Lemon And Herb Fish In Phyllo Pastry

Lemon And Herb Fish In Phyllo Pastry

This Lemon And Herb Fish In Phyllo Pastry makes a perfect light dinner. Serve it with fresh lemon and a side salad for a healthy meal. If you have never worked with Phylo pastry, this is an easy recipe to start with; nevertheless, if you are an old hand at using this great-tasting pastry, do give this a whirl! Find this amazing recipe and more in Luci Hirsch’s cookbook Mum’s on the run


  • 8 – 10 sheets of phyllo pastry
  • 120 g butter, melted (120 ml) or 100 ml olive oil
  • 6 x fillets fresh, white fish (allow one fillet per serving)
  • 150 g low-fat cream cheese
  • 125 ml chopped fresh parsley, dill and thyme
  • Juice and rind of l lemon or 2 limes
  • Salt and freshly-ground pepper to taste


  1. Preheat oven to 200ºC/180ºC fan/ Gas mark 6
  2. Brush 1 sheet of phyllo pastry with melted butter or olive oil; place another sheet on top. Repeat with two more sheets. Brush top sheet with melted butter or olive oil. Cut into 4 rectangles which are larger than the fish fillets.
  3. Season fish to taste. Place one fillet in the centre of each phyllo rectangle.
  4. Mix cream cheese with fresh herbs, lemon juice and rind. Season to taste.
  5. Spread cream cheese mixture liberally on top of the fish, leaving about 2.5 cm uncovered on each side.
  6. Fold uncovered sides inwards; then gently roll the phyllo pastry around the fish.
  7. Place on a greased baking sheet, folded side down.

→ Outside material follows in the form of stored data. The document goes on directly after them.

{"compound": "La2SnOS4", "space_group": "Pbam", "system": "interstitial La", "method": "ML-DD-RSH-CAM", "remark": "further charges may be stable", "transition level ε(0/+) measured from the VBM [eV]": 1.7}
{"compound": "Cu2BeSnSe4", "space_group": "I-42m, tetragonal", "method": "ML-r2SCAN meta-GGA", "static dielectric constant κ": 13}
Zn3Cr3Si2Ge4 (C2/m) by ML-DFT-r2SCAN → heat of formation 0.05 eV per atom
SrYCo4 (F-43m) by ML-DFT-r2SCAN → heat of formation 0.15 eV per atom
CsCuO2 (R-3) by ML-r2SCAN+U → heat of formation -1.01 eV per atom
Sc3In4Ga3Ge3O21 (P3m1) by ML-r2SCAN+rVV10 → heat of formation -2.38 eV per atom
LaScNb4CdGe3 (P2_1/m) by ML-DFT-r2SCAN → heat of formation -0.54 eV per atom
Mo8Se23(Se2) (P1) by ML-DFT-r2SCAN → heat of formation -0.53 eV per atom
SnPtSbO6 (P-31c) by ML-DFT-r2SCAN → heat of formation -1.24 eV per atom
HfZr3Nb4 (Pmmm) by ML-DFT-r2SCAN → heat of formation 0.09 eV per atom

Repeat, using up all the ingredients.
  8. Brush with butter or olive oil.
  9. Bake for 20 – 25 minutes or until fish is cooked, and phyllo pastry is golden in colour
  10. Serve hot with a creamy, herb sauce, a sweet chilli sauce or tomato chilli sauce, and a crisp green salad.


  • Use 125 ml chopped watercress instead of mixed herbs.
  • Add 30 ml pesto into the cream-cheese mixture.
  • Use cream cheese with dried herbs instead of fresh herbs in the recipe. It will save time.